The Ethics of Trust

Trust and ethical decision-making are intertwined. Ethical behavior usually enhances trust. Unethical behavior usually erodes trust. The former does not require perfection. Rather, best efforts to prioritize ethics in all decision-making and swiftly taking responsibility for and remedying, ethical failings, builds trust. The latter does not require perfection either. Even partially or potentially unethical behavior or a hint of impropriety generates the doubt that becomes a slippery slope to mistrust. Mistrust can lead to fear (such as the National Security Agency accessing personal data) or unhelpful self-protective measures (like home-made Ebola protection suits). Worse, mistrust often leads to further unethical behavior. Think of all of the athletes taking performance-enhancing drugs because they believe everyone does.

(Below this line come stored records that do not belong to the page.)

Simulation summary

| Crystal | Method | Remark | Result |
|---|---|---|---|
| CuAlTe₂(110) (I4̄2d) with an AlInAs₂(100) (P4̄m2) [zincblende (110)] overlayer | r2SCAN+rVV10 with dielectric-dependent hybrid r2SCAN band edges | not checked against measurements | valence band offset of AlInAs₂ with respect to CuAlTe₂ -0.24 eV; conduction band offset of AlInAs₂ with respect to CuAlTe₂ -0.88 eV |
| Ba0.5Pb0.5Zr0.5Sn0.5O3/LaLuO3 on Ba0.5Pb0.5Zr0.5Sn0.5O3(001) | a dielectric-dependent hybrid + SOC | this method failed a lab check: barrier for electrons | conduction band offset of LaLuO₃ with respect to Ba₀.₅Pb₀.₅Zr₀.₅Sn₀.₅O₃ 2.284 eV |
| Al(111)/Ti-terminated Ti₂SC(0001) (211 MAX structure) | r2SCAN+rVV10 | - | interfacial work of separation 3.52 J/m2; adhesion energy W_ad (capped at twice the metal's surface energy) 2.06 J/m2; Young's contact angle 0 °; interface distance d_int 2.35 Å |
| film of a-Hf₀.₈Mg₀.₂O₁.₁N₀.₄₇ on 4H-SiC | r2SCAN with hybrid band edges | a learned potential made the glass | valence band offset of 4H-SiC with respect to Hf₀.₈Mg₀.₂O₁.₁N₀.₄₇ 1.061 eV |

Computed values

formula	system	theory	remark	¹⁷O QCC (C_Q) [MHz]	quadrupolar asymmetry parameter ηQ
low-density a-InGaZnO₄ model with ρ = 5.24 g·cm⁻³	O atom (of a hydroxyl; neighbours Zn at 2.03 Å (which has 4 O), Zn at 2.11 Å (4 O), Zn at 2.12 Å (4 O); H at 0.971 Å; 0.97 Å from the defect) at interstitial H (charge +1; as a hydroxyl; nearest metals Zn at 2.5 Å, Zn at 2.6 Å, Zn at 2.6 Å, In at 2.7 Å and In at 3.2 Å)	LAK on r2SCAN geometries	such values missed their lab check; a learned potential made the glass; includes a lasting rearrangement of the glass	-6.21	0.55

Simulation summary

hafnium(IV) sulfide, two-dimensional (2D) nanosheet, two layers, parallel, S over Hf; HSE06@PBE; calculated smallest direct gap 3.059 eV
ZrSSe, sheet, two layers, turned 180°, Se over Zr; HSE; calculated smallest direct gap 1.986 eV
molybdenum(IV) telluride, two-dimensional (2D) nanosheet; GGA-PBEsol; calculated smallest direct gap 1.136 eV
Bi2SeTe2, sheet, two layers, parallel, Te over Bi; HSE; calculated smallest direct gap 1.036 eV
Ga2SeS, sheet; HSEsol; calculated smallest direct gap 3.229 eV
InTe, sheet, two layers, parallel, Te over Te; HSE; calculated smallest direct gap 1.927 eV
BrGeI, two-dimensional (2D) nanosheet; HSE; calculated smallest direct gap 3.563 eV
SnS2, sheet, two layers, parallel, S over Sn; LDA; calculated smallest direct gap 1.376 eV
platinum disulphide, two-dimensional (2D) nanosheet, two layers, parallel, S over Pt; r²SCAN; calculated smallest direct gap 1.642 eV
cadmium diiodide, two-dimensional (2D) nanosheet; r²SCAN; calculated smallest direct gap 3.110 eV
TiSe2, sheet, two layers, turned 180°, Se over Se; HSE; calculated smallest direct gap 1.670 eV
Zn2PBr, sheet, two layers, turned 180°, Br over P; r²SCAN; calculated smallest direct gap 0.479 eV
gallium monotelluride, two-dimensional (2D) nanosheet, two layers, turned 180°, Te over Ga; HSEsol; calculated smallest direct gap 1.933 eV
BP, sheet, two layers, turned 180°, B over a hollow; rev-vdW-DF2; calculated smallest direct gap 0.454 eV
stannic selenide, two-dimensional (2D) nanosheet, two layers, parallel, Se over Sn; HSE06@PBE; calculated smallest direct gap 1.384 eV
germanium(II) selenide, two-dimensional (2D) nanosheet; PBE+SOC; calculated smallest direct gap 2.584 eV
GaInS2, two-dimensional (2D) nanosheet; HSE; calculated smallest direct gap 3.072 eV
Bi2Se2Te, sheet, two layers, turned 180°, Se over Bi; LAK; calculated smallest direct gap 1.294 eV
GaInSSe, two-dimensional (2D) nanosheet, two layers, parallel, S over Se; LDA; calculated smallest direct gap 1.240 eV
GaSe, sheet, two layers, turned 180°, Se over a hollow; HSE; calculated smallest direct gap 2.483 eV
InGaSeTe, sheet, two layers, parallel, Se over Te; rev-vdW-DF2 (remark: doubtful: the gap is so narrow that the bands may be crossed or inverted); calculated smallest direct gap 0.043 eV
GaInSe2, two-dimensional (2D) nanosheet, two layers, turned 180°, Se over a hollow; LDA; calculated smallest direct gap 1.052 eV
dibismuth tritelluride, two-dimensional (2D) nanosheet; HSE; calculated smallest direct gap 1.803 eV
antimony(III) selenide, two-dimensional (2D) nanosheet; revPBE+D3(BJ); calculated smallest direct gap 0.912 eV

This month’s Top 5 collects some of the most insightful commentary and pertinent examples I have seen on the topic during the past month.

  1. Distrust and Ebola. Amidst headlines and tragic photos of Ebola raging through West Africa and landing in Dallas, The New York Times columnist David Brooks reminds us that distrust is one of the most distancing and contagious triggers of fear and panic. Mr. Brook’s insightful commentary sets the societal stage for distrust: our current society increases distance, in turn decreasing trust. A “segmented society” with a widening gap between leaders and ordinary citizens, the “instant news” that may scare viewers more than reality scares those on the ground, and “our culture’s tendency to distance itself from death” all exacerbate mistrust. Put simply, we trust less what we don’t know. Mistrust in turn triggers a vicious cycle increasing distance. He quotes George Eliot’s Middle March, “What loneliness is more lonely than distrust.” I couldn’t agree more with Mr. Brooks on all counts. Unethical behavior lurks within these distance-increasing and trust-decreasing examples, from income disparity to Ebola. See The New York Times Op-Ed
  1. Charitably untrustworthy. Somaly Mam, the Cambodian anti-trafficking campaigner and co-founder of the Somaly Mam foundation, lost all credibility when Newsweek revealed that she had fabricated her personal story as a trafficking victim and brothel slave. Mistrust slipped to utter disbelief and then outrage when we learned that her unethical behavior included coaching other girls to lie about their stories. Ms. Mam denies the accusations and justifies her behavior by pointing to the importance of the cause and even the young women who continue to revere her. Trafficking is irrefutably abhorrent and an urgent international priority. But lying is not a means to end this horror. Unethical behavior undercuts trust in legitimate efforts to end this nightmare from human rights campaigners and non-profit organizations to donors and concerned citizens taking the time to read up. Most importantly, Somaly Mam disrespected the victims and sent the message that their genuine suffering is not sufficient to warrant political, financial, and legal engagement from the global community. She positioned herself as the unethical and untrustworthy designer-clad center of attention, watching as her fabricated trust contagiously engaged celebrities and highly respected journalists from Sheryl Sandberg to Nicholas Kristoff. Let’s give them the benefit of the doubt. Most importantly, let’s trust those who fight trafficking ethically and join the war against this terror. See my blog post “The Wrong Story”, Newsweek Coverage, Somaly Mam’s Book and the recent Marie Claire’s Article.
  1. Trust A recommendation; Geoffrey Hosking’s book Trust just recently reviewed by the Financial Times interestingly links trust to everything from symbolic systems in our society (e.g. religious institutions) to the importance today of historical perceptions of trust. FT Review
  1. Branding trust. This week, like every other in the past six months, brought an update of the General Motors ignitions case. We expect widely available brands such as General Motors to integrate the importance of the public trust, and in particular their customers’ trust, in every decision they make. Put bluntly, we expect them not to leave cars on the road knowing that ignition problems had already killed or to settle legal claims involving the loss of human life in secret. We expect the same of the regulators that oversee these brands (The National Highway Traffic Safety Administration in the case of GM). General Motors is not alone. We also expect fast food chains, retailers, and tech companies to treat their workers fairly so that we are not purchasing child labor when we buy a burger, a t-shirt, or a smart phone. Cases like GM that knowingly jeopardize human life flip the positive societal position of trusting until a person or organization is proven untrustworthy. Unethical behavior shifts the default position of society from trusting brands that thrive through the support of ordinary consumers to mistrusting them. Everyone loses, but the companies lose most. We collectively brand companies as untrustworthy. Corporate names become short-hand for disaster (think the retailers linked to the collapsing Bangladesh garment factories). See e.g. The New York Times’ articles: “Death Toll Rises to 29 in G.M. Switch Defect” or “In Surprise, Top Lawyer at G.M. Sets Retirement
  1. Trust Wildcard. This last one is for every decision that fails to integrate ethics in real time…thereby eroding trust. I challenge you to find an exception.